> **Instructions**:
(A) According to the annual report text, which note to the consolidated financial statements contains a discussion of the company's material lawsuits?
(B) Check each statement against the annual report text and answer yes or no, quoting the words that decide it: (i) The outcome of the lawsuits can be predicted with certainty at this time. (ii) Litigation could be costly even if the company were to prevail. (iii) All of the factors affecting the ability to generate internal growth are within the company's control.

From time to time, we, our directors and/or certain of our current officers are named as a party to lawsuits. A discussion of our material lawsuits appears in Item 3 of this Annual Report on Form 10-K and Note 12 to our consolidated financial statements. It is not possible at this time to predict the likely outcome of these actions with certainty, and an adverse result in any of these lawsuits could have a material adverse effect on us. Litigation can involve complex factual and legal questions and its outcome is uncertain. Any claim that is successfully asserted against us could result in significant damage claims and other losses. Even if we were to prevail, any litigation could be costly and time-consuming and would divert the attention of our management and key personnel from our business operations, which could adversely affect our financial condition, results of operations or cash flows.
We may be unsuccessful at generating internal growth which could result in an overall decline in our business.
Our ability to expand by achieving profitable organic growth of the Company will be affected by, among other factors, our success in:
   
expanding the range of services and products we offer to customers in order to address their evolving needs;
   
attracting new customers;
   
hiring and retaining employees; and
   
controlling operating and overhead expenses.
Many of the factors affecting our ability to generate internal growth may be beyond our control. Our strategies may not be successful and we may not be able to generate cash flow sufficient to fund our operations and to support internal growth. Our inability to achieve internal growth could materially and adversely affect our business, financial condition and results of operations.
Future acquisitions and/or investments may not occur which could limit the growth of our business.

> **Dataset content**:
With r2SCAN on r2SCAN+rVV10 geometries, we obtain for a surface Al atom (bonded to 6 Ru and 4 Al, and to Cl of the adsorbate; level with the adsorbate-free surface's top heavy atom) beside reacted AlMe2Cl (split into C2H6Al (on Ru) and Cl (on Al and Ru)) on clean RuAl(110) slab (at a coverage of 1.00/nm²) (remark: other products may be lower) an Al Bader charge (ground state) of 1.93 e and a Bader atomic charge q(Al) in the core-hole final state, hole charge counted of 0.47 e.
Calculations on the reaction HCOOH → CHO2* + H* (by C-H scission, on the surface's metal atoms) on TiN (100), bare (surface cell area 1.16 nm²) with RPBE//r2SCAN+rVV10 (remark: r2SCAN+rVV10 missed its lab check on barriers) yield a barrier height measured from the adsorbed state of 1.24 eV and a transition-state level, with the zero of energy at the separated reactants of 0.89 eV.
With r2SCAN ΔSCF on HSE06 geometries, we obtain for a Ga atom (bonded to 4 N at 1.95 to 1.97 Å; 4.9 Å from the defect's centre; 1.0 Å into the Al0.25Ga0.75N from the interface at the N face (000-1) of GaN) at interstitial H (charge -1; 0.3 Å into the Al0.25Ga0.75N from the interface at the N face (000-1) of GaN) in a stack of fully strained Al<sub>0.25</sub>Ga<sub>0.75</sub>N epilayer on GaN(0001) (remark: atoms' shifts narrowly missed their lab check; one small model of the interface; the alloy is an ordered stand-in; includes this model's interface dipole) a Ga 2p core-level shift relative to the mean binding energy inside defect-free GaN of -0.27 eV.
Calculations on an In atom (with a share of the trapped electrons; neighbours O at 2.11, 2.12 and 2.21 Å; nearest metal Zn at 2.64 Å; 1.87 Å from the defect) at an O vacancy (charge 0; the missing O was bonded to 2 In and 1 Zn; nearest metals Zn at 1.6 Å, In at 1.9 Å, In at 2.5 Å, Ga at 3.0 Å and Ga at 3.5 Å) in low-density non-crystalline InGaZnO<sub>4</sub> (mass density 4.75 g/cm³) with LAK ΔSCF on r2SCAN geometries (remark: not checked against measurements; a learned potential made the glass) yield an In 3d core-level binding energy shift relative to the In average in the defect-free film of -0.14 eV.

> **Solutions to each task**:
(A) Note 12

(B)
(i) No: "It is not possible at this time to predict the likely outcome of these actions with certainty"
(ii) Yes: "Even if we were to prevail, any litigation could be costly and time-consuming"
(iii) No: "Many of the factors affecting our ability to generate internal growth may be beyond our control."